- _REQUIREMENT_:
Every entry should be transcribed word for word, so that nothing is missing.

START MATERIAL FOR THE TASK

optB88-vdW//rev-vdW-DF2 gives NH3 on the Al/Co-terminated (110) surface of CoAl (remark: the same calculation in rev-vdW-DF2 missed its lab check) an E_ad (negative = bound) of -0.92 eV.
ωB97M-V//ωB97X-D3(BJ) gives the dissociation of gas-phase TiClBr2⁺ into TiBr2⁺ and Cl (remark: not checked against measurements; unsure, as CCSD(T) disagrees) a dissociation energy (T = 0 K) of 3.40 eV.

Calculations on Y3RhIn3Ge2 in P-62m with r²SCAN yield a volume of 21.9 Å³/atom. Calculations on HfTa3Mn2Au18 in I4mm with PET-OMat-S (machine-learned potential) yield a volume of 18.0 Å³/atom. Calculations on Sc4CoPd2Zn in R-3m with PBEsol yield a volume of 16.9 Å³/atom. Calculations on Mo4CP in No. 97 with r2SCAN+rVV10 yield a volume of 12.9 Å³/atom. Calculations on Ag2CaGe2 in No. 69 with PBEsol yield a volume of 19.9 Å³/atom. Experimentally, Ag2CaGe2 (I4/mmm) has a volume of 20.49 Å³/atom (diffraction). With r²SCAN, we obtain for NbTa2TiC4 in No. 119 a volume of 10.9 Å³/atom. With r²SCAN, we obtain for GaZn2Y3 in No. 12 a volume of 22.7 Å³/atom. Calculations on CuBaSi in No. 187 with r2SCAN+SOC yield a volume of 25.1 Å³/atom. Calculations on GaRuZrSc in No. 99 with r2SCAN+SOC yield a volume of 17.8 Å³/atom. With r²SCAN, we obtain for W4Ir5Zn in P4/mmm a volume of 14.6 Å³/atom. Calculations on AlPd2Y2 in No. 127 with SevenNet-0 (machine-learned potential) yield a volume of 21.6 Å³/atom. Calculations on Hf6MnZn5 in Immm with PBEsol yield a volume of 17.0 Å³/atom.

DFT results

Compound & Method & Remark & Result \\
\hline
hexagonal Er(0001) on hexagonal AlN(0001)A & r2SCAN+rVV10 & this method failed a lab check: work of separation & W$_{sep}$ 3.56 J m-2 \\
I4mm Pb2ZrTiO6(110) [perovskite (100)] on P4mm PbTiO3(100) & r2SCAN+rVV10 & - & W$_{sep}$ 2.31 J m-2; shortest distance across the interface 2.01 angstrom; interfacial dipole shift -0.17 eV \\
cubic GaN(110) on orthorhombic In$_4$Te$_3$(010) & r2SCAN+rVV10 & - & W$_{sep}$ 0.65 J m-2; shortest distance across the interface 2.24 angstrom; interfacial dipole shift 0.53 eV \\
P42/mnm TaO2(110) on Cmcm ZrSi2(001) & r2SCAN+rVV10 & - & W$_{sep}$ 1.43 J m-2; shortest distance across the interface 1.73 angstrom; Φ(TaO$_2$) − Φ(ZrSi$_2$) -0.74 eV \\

END MATERIAL FOR THE TASK

- _ANSWER TO THE EXERCISE_:
optB88-vdW//rev-vdW-DF2 gives NH3 on the Al/Co-terminated (110) surface of CoAl (remark: the same calculation in rev-vdW-DF2 missed its lab check) an E_ad (negative = bound) of -0.92 eV.
ωB97M-V//ωB97X-D3(BJ) gives the dissociation of gas-phase TiClBr2⁺ into TiBr2⁺ and Cl (remark: not checked against measurements; unsure, as CCSD(T) disagrees) a dissociation energy (T = 0 K) of 3.40 eV.

Calculations on Y3RhIn3Ge2 in P-62m with r²SCAN yield a volume of 21.9 Å³/atom. Calculations on HfTa3Mn2Au18 in I4mm with PET-OMat-S (machine-learned potential) yield a volume of 18.0 Å³/atom. Calculations on Sc4CoPd2Zn in R-3m with PBEsol yield a volume of 16.9 Å³/atom. Calculations on Mo4CP in No. 97 with r2SCAN+rVV10 yield a volume of 12.9 Å³/atom. Calculations on Ag2CaGe2 in No. 69 with PBEsol yield a volume of 19.9 Å³/atom. Experimentally, Ag2CaGe2 (I4/mmm) has a volume of 20.49 Å³/atom (diffraction). With r²SCAN, we obtain for NbTa2TiC4 in No. 119 a volume of 10.9 Å³/atom. With r²SCAN, we obtain for GaZn2Y3 in No. 12 a volume of 22.7 Å³/atom. Calculations on CuBaSi in No. 187 with r2SCAN+SOC yield a volume of 25.1 Å³/atom. Calculations on GaRuZrSc in No. 99 with r2SCAN+SOC yield a volume of 17.8 Å³/atom. With r²SCAN, we obtain for W4Ir5Zn in P4/mmm a volume of 14.6 Å³/atom. Calculations on AlPd2Y2 in No. 127 with SevenNet-0 (machine-learned potential) yield a volume of 21.6 Å³/atom. Calculations on Hf6MnZn5 in Immm with PBEsol yield a volume of 17.0 Å³/atom.

DFT results

Compound & Method & Remark & Result \\
\hline
hexagonal Er(0001) on hexagonal AlN(0001)A & r2SCAN+rVV10 & this method failed a lab check: work of separation & W$_{sep}$ 3.56 J m-2 \\
I4mm Pb2ZrTiO6(110) [perovskite (100)] on P4mm PbTiO3(100) & r2SCAN+rVV10 & - & W$_{sep}$ 2.31 J m-2; shortest distance across the interface 2.01 angstrom; interfacial dipole shift -0.17 eV \\
cubic GaN(110) on orthorhombic In$_4$Te$_3$(010) & r2SCAN+rVV10 & - & W$_{sep}$ 0.65 J m-2; shortest distance across the interface 2.24 angstrom; interfacial dipole shift 0.53 eV \\
P42/mnm TaO2(110) on Cmcm ZrSi2(001) & r2SCAN+rVV10 & - & W$_{sep}$ 1.43 J m-2; shortest distance across the interface 1.73 angstrom; Φ(TaO$_2$) − Φ(ZrSi$_2$) -0.74 eV \\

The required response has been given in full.